Write out, from the entries below, exactly the lines that run between the lines holding "Ti3SiN2, P63/mmc, -, PBEsol, without" and "Within PET-OMATPES (a", inclusive, and stop there.

-- MATERIAL FOR THE TASK follows --

r2SCAN+rVV10 predicts that CeInS5Sr2 [Cmc21] has an average electron effective mass of 0.43 mₑ. r²SCAN predicts that Au2In3Ti3 [P-62m] has a R at λ = 450 nm of 49 %, a R at λ = 550 nm of 53 %, a R at λ = 633 nm of 54 % and a R at λ = 650 nm of 54 %. r2SCAN+U shifted to the HSE06 gap gives CsNiCr2O8 [P-1] a refractive index in the long-wavelength limit of 2.17, an optical dielectric constant of 4.72, an index of refraction at 589 nm of 2.47, a long-wavelength refractive-index anisotropy of 0.211, an optical birefringence at 589 nm of 0.577 and a direct optical absorption onset E_onset at 1 μm⁻¹ of 2.02 eV. r²SCAN gives CrPSe [P213] a mean Bader basin volume V_Bader of Cr of 10.9 Å3, a mean Bader basin volume V_Bader of P of 20.1 Å3 and a mean Bader basin volume V_Bader of Se of 22.6 Å3.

Simulation summary

Compound, Space group, Case, Method, Electronic density of states near the Fermi level (within about 0.4 eV) [states/eV per atom]
orthorhombic HfZr3Co4, Pmmm, "neutral vacant zirconium site (site 2 of 2), supercell size: 32 atoms", HSEsol, 0.677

Computed values

Compound & Symmetry & Case & Theory & Remark & Highest-frequency Γ mode without LO–TO splitting [cm^-1] \\
\hline
trigonal Ga4TeSeS2 & No. 156 & - & PBE+D3(BJ) & without LO-TO splitting & 328 \\
HfSnTe4 & Imma & - & MACE-MPA-0 (machine-learned potential) & without LO-TO splitting & 144 \\
trigonal MgCd2ZnS4 & No. 156 & - & MACE-MPA-0+D3(BJ) (machine-learned potential) & without LO-TO splitting & 358 \\
orthorhombic Pb4TeSeS2 & No. 42 & - & SevenNet-0 (machine-learned potential) & without LO-TO splitting & 205 \\
tetragonal Sb2POI & No. 129 & - & SevenNet-0 (machine-learned potential) & without LO-TO splitting & 399 \\
trigonal CdHgS2 & No. 156 & +2% uniaxial strain along [0001], other dimensions held & Stillinger-Weber (force field) & without LO-TO splitting & 364 \\
cubic Ba3CaBr8 & No. 221 & - & DFT (PBE) & without LO-TO splitting & 127 \\
rhombohedral GaB12C2 & No. 166 & - & PET-OMAD-S (machine-learned potential) & without LO-TO splitting & 1060 \\
rhombohedral LaYAl2O6 & No. 155 & - & MACE-MPA-0 (machine-learned potential) & without LO-TO splitting & 731 \\
trigonal TiMoN2 & No. 164 & - & MACE-MPA-0 (machine-learned potential) & without LO-TO splitting & 547 \\
NaBiSe2 & R-3m & - & DFT (PBEsol) & without LO-TO splitting & 167 \\
cubic Ir3ZnN & No. 221 & - & PET-OMat-S (machine-learned potential) & without LO-TO splitting & 285 \\
tetragonal La2AgCuAs4 & No. 115 & - & MACE-MPA-0 (machine-learned potential) & without LO-TO splitting & 174 \\
rhombohedral InAl4N5 & No. 166 & -0.75% biaxial strain in the (0001) plane & DFT (PBEsol) & without LO-TO splitting & 798 \\
GeBr2 & - & isolated sheet & PET-OMAD-S (machine-learned potential) & without LO-TO splitting & 210 \\
In2AlSbAs2 & I-4m2 & -3% biaxial strain in the (001) plane, other dimensions held & PET-OMat-S (machine-learned potential) & without LO-TO splitting & 341 \\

Simulation summary

## VMnAl2 (space group #123)
DFT (LDA) results
E_form: -0.18 eV atom⁻¹

## BaZnGeS4 (space group #11)
PET-OMAD-S (machine-learned potential) results
E_form: -0.97 eV atom⁻¹

## GaAl6P6Sb (space group R3m)
PET-OMAD-S (machine-learned potential) results
E_form: -0.45 eV atom⁻¹

## CsBrF2 (space group R-3m)
SevenNet-l3i5 (machine-learned potential) results
remark: doubtful: it relaxed to a cell whose proportions differ from the given one's by over 8%
E_form: -1.78 eV atom⁻¹

## BiZnPTe (space group #166)
vdW-DF-C09 results
remark: doubtful: it includes the strain energy of another functional's geometry
E_form: -0.07 eV atom⁻¹

## Hf5RhNi4 (space group #123)
MACE-MPA-0 (machine-learned potential) results
E_form: -0.52 eV atom⁻¹

## CoPtGeSi (space group #26)
DFT-PBEsol results
E_form: -0.57 eV atom⁻¹

## Sc5SeO4 (space group #166)
r2SCAN+D3(BJ)-ATM results
E_form: -2.81 eV atom⁻¹

## Ag2AlGaS4 (space group #82)
DFT-PBEsol results
E_form: -0.64 eV atom⁻¹

## BiMoN3 (space group #40)
PET-OMAD-S (machine-learned potential) results
E_form: 0.05 eV atom⁻¹

## SrGaP2O8 (space group #12)
MACE-MPA-0 (machine-learned potential) results
E_form: -2.44 eV atom⁻¹

## SrMg5Sn2O (space group #8)
MACE-MPA-0 (machine-learned potential) results
E_form: -0.67 eV atom⁻¹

Simulation summary

Compound, Symmetry, Case, Theory, Remark, Result
Sc3Bi2AgSe8, R3m, -, PBEsol, -, energy of formation -1.02 eV/atom
CaScPt2Ga2, P-3m1, on the lattice of SrScPt2Ga2, r2SCAN+rVV10, -, density of states within about 0.2 eV of the Fermi level 0.578 states/eV per atom
KTlIn2Cl4, P2/m, at the lattice parameters of RbTlIn2Cl4, r2SCAN+rVV10, -, calculated smallest direct gap 2.214 eV
orthorhombic black elemental phosphorus, -, -, r2SCAN+D3(BJ), -, longest distance from P to its first shell of neighbours 2.246 Å
Ta2NbOs3Rh6, C2/m, -, PBEsol, -, longitudinal speed of sound in a polycrystal 5.870 km/s; transverse speed of sound in a polycrystal 3.317 km/s; elastic Debye temperature 451.7 K
Ru2PtNi, P4mm, -, MS1, -, volume 13.0 Å³/atom
PtAg3, Pm-3m, -, PBEsol, -, volume 16.1 Å³/atom
Sc2S2Te, Immm, -, M08-HX, -, calculated band gap 3.90 eV
Ba2SiSe4, P21/m, -, AM05, -, calculated band gap 2.37 eV
ZrSnO4, P212121, -, r2SCAN, -, static permittivity 19.3
La3RuZn2, P4/mmm, -, OFR2, -, volume 24.3 Å³/atom
gadolinium disilicate, C2/m, "biaxial ε_∥ = +0.75%, (100) plane", DD-RSH-CAM, -, calculated band gap 8.19 eV
Hf4IrAu, P4/mmm, +1% uniaxial strain along [001], HSE06, -, "density of states within about 0.2 eV of the Fermi level 0.340 states/eV per atom; energy relative to the unstrained cell 0.431 meV/atom; uniaxial stress, positive in tension 1.052 GPa"
Ag2GaBO4, I-4, "+1.5% biaxial strain in the (001) plane, other dimensions held", MACE-MPA-0+D3(BJ) (machine-learned potential), -, lowest optical phonon at the zone centre (negative if imaginary) 61.08 cm⁻¹
Mg2TaN3, C2/c, -, PBEsol, without LO-TO splitting, top optical phonon 796 cm-1
Ti3SiN2, P63/mmc, -, PBEsol, without LO-TO splitting, top optical phonon 603 cm-1
TaCoNiCu, Pmmm, -, r2SCAN+rVV10, -, density of states within about 0.2 eV of the Fermi level 1.201 states/eV per atom; mean Fermi velocity 2.022 10⁵ m/s
NaRb2TlF6, R-3, -, r2SCAN, -, lattice constant a 6.230 Å; lattice constant c 15.17 Å; density 5.005 g/cm³; mean distance to the nearest neighbour 2.331 Å; shortest distance from Na to its first shell of neighbours 2.244 Å; longest distance from Na to its first shell of neighbours 2.244 Å
TiNbSi4C6, Pmm2, -, LDA, -, density of states within about 0.4 eV of the Fermi level 0.219 states/eV per atom
Cd2GeSiAs4, I-4, at 1.5 GPa, HSE06, without LO-TO splitting, top optical phonon 396 cm-1
Sr4Br3Cl5, Pm, -, r2SCAN+D3(BJ), -, energy of formation -2.79 eV/atom
Na2YScSe4, P2/m, -, MACE-MPA-0 (machine-learned potential), -, volume 24.9 Å³/atom
M'-type gadolinium orthotantalate, -, "biaxial ε_∥ = -2%, (001) plane", HSE06, -, lowest optical phonon at the zone centre (negative if imaginary) 111.8 cm⁻¹
Ru4NiPdAl4, Amm2, -1% uniaxial strain parallel to [001], PBEsol, -, volume 13.1 Å³/atom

First-principles data

europium(II) tungstate [I41/a] was studied in HSEsol, where its static dielectric constant equals 9.5. In the lab, it shows a static permittivity of 7.3 (scheelite type, at 450 kHz).
Within vdW-DF3-opt2, modified-fluorite ruthenium oxide is found to have a bulk modulus of 299 GPa. In the lab, RuO2 (Pa-3) shows a bulk modulus of 399 GPa (cubic Pa-3).
MAX-phase Ti2AlN was studied in r2SCAN+D4, where its formation energy equals -1.33 eV/atom.
Within PET-OMATPES (a learned potential that was trained on r2SCAN), at its own relaxed structure and not DFT's, fluorite-type yttrium dihydride is found to have a formation energy of -0.81 eV/atom. Measurements on it find a formation enthalpy of -228 kJ/mol.
NaCrSi2O6 pyroxene was studied in optB86b-vdW, where its isotropic shear modulus equals 72.6 GPa, its isotropic Young's modulus equals 182 GPa, its isotropic Poisson's ratio equals 0.252, its elastic constant C11 equals 224 GPa, its elastic constant C12 equals 89.3 GPa and its elastic constant C13 equals 58.4 GPa.
Within rVV10, beta-gallium(II) sulfide is found to have a formation energy of -0.67 eV/atom. In the lab, GaS (P63/mmc) shows a formation enthalpy of -50 kcal/mol (298 K).
hübnerite (manganese(II) tungstate) was studied in PBE, where its volume equals 11.7 Å³/atom. As measured, it has a volume of 11.58 Å³/atom (diffraction).
sinoite (disilicon dinitride oxide) was studied in revTPSS, where its bulk modulus equals 127 GPa.
β-germanium(IV) sulfide was studied in vdW-DF2, where its volume equals 28.6 Å³/atom. Experimentally, it has a volume of 25.78 Å³/atom (diffraction).
Within r2SCAN, Heusler Co2FeGe [Fm-3m] is found to have a formation energy of -0.20 eV/atom. In the lab, it shows a formation enthalpy of -46.39 kJ/mol (powder, 298 K, high-temperature direct synthesis calorimetry).
Within r2SCAN, Ba2SmInTe5 [Cmc21] (remark: 4f levels left out) is found to have a calculated band gap of 1.04 eV.
zinc-blende AlAs [F-43m] was studied in r2SCANh, where its electronic permittivity equals 7.89. Experiment gives it an electronic permittivity of 8.16 (sphalerite, extrapolated to high frequency).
| Compound | System | Functional | r(Re-C) [Å] |
|---|---|---|---|
| gaseous ReMe⁺ | sextet, cation of: methylrhenium | ωB97X-D3(BJ) | 2.042 |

compound	space group	theory	result
Cu₃Ti	#225	DFT-r2SCAN	a-axis lattice constant 5.873 Å; density 7.822 g/cm^3; nearest-neighbor distance averaged over all atoms 2.543 Å; average distance from Cu to its 8 nearest neighbors 2.543 Å
LaPt2B	P3212	DFT-r2SCAN	a-axis lattice constant 5.552 Å; c 7.983 Å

Computed values

crystal, symmetry, case, functional, remark, result
Ni2Ge, P6_3/mmc, "Mn-on-Ge substitution, 16.7% Mn substitution", DFT-PBEsol, -, density of states within about 0.4 eV of the Fermi level 0.611 states/eV per atom; spin polarisation near the Fermi level 3.32 %; net spin moment of the cell 4.445 μB; largest spin moment on one atom 3.371 μB
ZrSn3Se8, P2/m, "Al-on-Sn substitution (site 1 of 2), on 1 of 9 sublattice sites", HSE06+D3(BJ), -, density of states within about 0.4 eV of the Fermi level 0.340 states/eV per atom
Mg3Zn3Ga2, Cmcm, -, WC, -, density of states within about 0.4 eV of the Fermi level 0.292 states/eV per atom
CaInN, P4/nmm, -, DFT (LDA), -, density of states within about 0.4 eV of the Fermi level 0.155 states/eV per atom
Y8CuTe4Se3, R-3m, -, DFT-r2SCAN, -, density of states within about 0.4 eV of the Fermi level 0.441 states/eV per atom
CrB-type ScSi, Cmcm, "Bi substituting for Sc, 7.14% Bi", DFT-r2SCAN, -, density of states within about 0.4 eV of the Fermi level 0.482 states/eV per atom
L10 MnAl, -, "Cr-on-Al substitution, on 1 of 16 sublattice sites", r2SCAN+rVV10, doubtful, density of states within about 0.4 eV of the Fermi level 0.538 states/eV per atom; spin polarisation near the Fermi level -40.87 %; net spin moment of the cell 39.79 μB; largest spin moment on one atom 3.185 μB
Ca2Cu3Ge, P6_3/mmc, "Ga-on-Ge substitution, on 1 of 6 sublattice sites", HISS, -, density of states within about 0.4 eV of the Fermi level 0.309 states/eV per atom
V5Mo, P-3m1, "neutral Mo vacancy, 36 atoms per supercell", DFT-PBEsol, -, density of states within about 0.4 eV of the Fermi level 1.427 states/eV per atom
Ca3Ru4Ge4, I-43m, "neutral Ru vacancy, 44-atom cell", N12, -, density of states within about 0.4 eV of the Fermi level 0.517 states/eV per atom
Sc4RuCu2Zn, R-3m, -, OFR2, -, density of states within about 0.4 eV of the Fermi level 0.666 states/eV per atom
Sc3C2Sb, P6_3/mmc, -, r2SCAN-L, -, density of states within about 0.4 eV of the Fermi level 0.560 states/eV per atom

Calculated properties

With rVV10, we obtain for Mo<sub>4</sub>S<sub>3</sub>SeTe<sub>4</sub> in P3m1 a bulk modulus of 45 GPa.
Calculations on Hg<sub>2</sub>GeSiAs<sub>4</sub> in I-4 with PBEsol yield a volume of 24.5 Å³/atom.
With r2SCAN, we obtain for V<sub>2</sub>Al in Fmmm a theoretical band gap of 0.00 eV.
With r2SCAN, we obtain for GdSnN in P4/nmm a bulk modulus of 43 GPa.
With SevenNet-0 (machine-learned potential), we obtain for CsMgBiBr<sub>6</sub> in P312 an energy of formation of -1.39 eV/atom.
With r2SCAN+D3(BJ), we obtain for YGa<sub>2</sub>AlN<sub>4</sub> in Pmm2 a mean electron mass of 0.24 m_e.
Calculations on CaMn<sub>2</sub>P<sub>2</sub> in P-3m1 with r2SCAN (remark: doubtful) yield an energy of formation of -0.79 eV/atom.
Calculations on HgZn<sub>3</sub>STe<sub>3</sub> in Amm2 with HSE06 yield an energy of formation of -0.55 eV/atom.
With GFN1-xTB (tight binding), we obtain for NaCu<sub>2</sub>Ag<sub>3</sub>Cl<sub>6</sub> in C2 a shear modulus (Hill average) of 4.88 GPa, a Young's modulus (Hill average) of 14.02 GPa, a highest zone-centre vibration of the computed cell of 251.4 cm⁻¹, a Poisson's ratio (Hill average) of 0.437, a longitudinal speed of sound in a polycrystal of 3.354 km/s and a transverse speed of sound in a polycrystal of 1.122 km/s.
Calculations on Pd<sub>5</sub>Sn in C2/m with r2SCAN yield a density of 11.55 g/cm³, a mean distance to the nearest neighbour of 2.787 Å, a lattice constant a of 4.849 Å, a lattice constant b of 8.474 Å, a lattice constant c of 4.807 Å and a β of the conventional cell of 108.6 °.
With HSE06, we obtain for Cd<sub>3</sub>TeS<sub>2</sub> in C2 (remark: doubtful) a lowest optical phonon at the zone centre (negative if imaginary) of 11.89 cm⁻¹.
With PBEsol, we obtain for LaAuZn<sub>2</sub>Sn in I4mm an elastic constant C33 of 106.3 GPa, an elastic constant C44 of 31.37 GPa, a Poisson's ratio (Hill average) of 0.346, a longitudinal speed of sound in a polycrystal of 3.686 km/s, a transverse speed of sound in a polycrystal of 1.789 km/s and an elastic Debye temperature of 215.4 K.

-- MATERIAL FOR THE TASK concluded --

### TASK ANSWER
Ti3SiN2, P63/mmc, -, PBEsol, without LO-TO splitting, top optical phonon 603 cm-1
TaCoNiCu, Pmmm, -, r2SCAN+rVV10, -, density of states within about 0.2 eV of the Fermi level 1.201 states/eV per atom; mean Fermi velocity 2.022 10⁵ m/s
NaRb2TlF6, R-3, -, r2SCAN, -, lattice constant a 6.230 Å; lattice constant c 15.17 Å; density 5.005 g/cm³; mean distance to the nearest neighbour 2.331 Å; shortest distance from Na to its first shell of neighbours 2.244 Å; longest distance from Na to its first shell of neighbours 2.244 Å
TiNbSi4C6, Pmm2, -, LDA, -, density of states within about 0.4 eV of the Fermi level 0.219 states/eV per atom
Cd2GeSiAs4, I-4, at 1.5 GPa, HSE06, without LO-TO splitting, top optical phonon 396 cm-1
Sr4Br3Cl5, Pm, -, r2SCAN+D3(BJ), -, energy of formation -2.79 eV/atom
Na2YScSe4, P2/m, -, MACE-MPA-0 (machine-learned potential), -, volume 24.9 Å³/atom
M'-type gadolinium orthotantalate, -, "biaxial ε_∥ = -2%, (001) plane", HSE06, -, lowest optical phonon at the zone centre (negative if imaginary) 111.8 cm⁻¹
Ru4NiPdAl4, Amm2, -1% uniaxial strain parallel to [001], PBEsol, -, volume 13.1 Å³/atom

First-principles data

europium(II) tungstate [I41/a] was studied in HSEsol, where its static dielectric constant equals 9.5. In the lab, it shows a static permittivity of 7.3 (scheelite type, at 450 kHz).
Within vdW-DF3-opt2, modified-fluorite ruthenium oxide is found to have a bulk modulus of 299 GPa. In the lab, RuO2 (Pa-3) shows a bulk modulus of 399 GPa (cubic Pa-3).
MAX-phase Ti2AlN was studied in r2SCAN+D4, where its formation energy equals -1.33 eV/atom.
Within PET-OMATPES (a learned potential that was trained on r2SCAN), at its own relaxed structure and not DFT's, fluorite-type yttrium dihydride is found to have a formation energy of -0.81 eV/atom. Measurements on it find a formation enthalpy of -228 kJ/mol.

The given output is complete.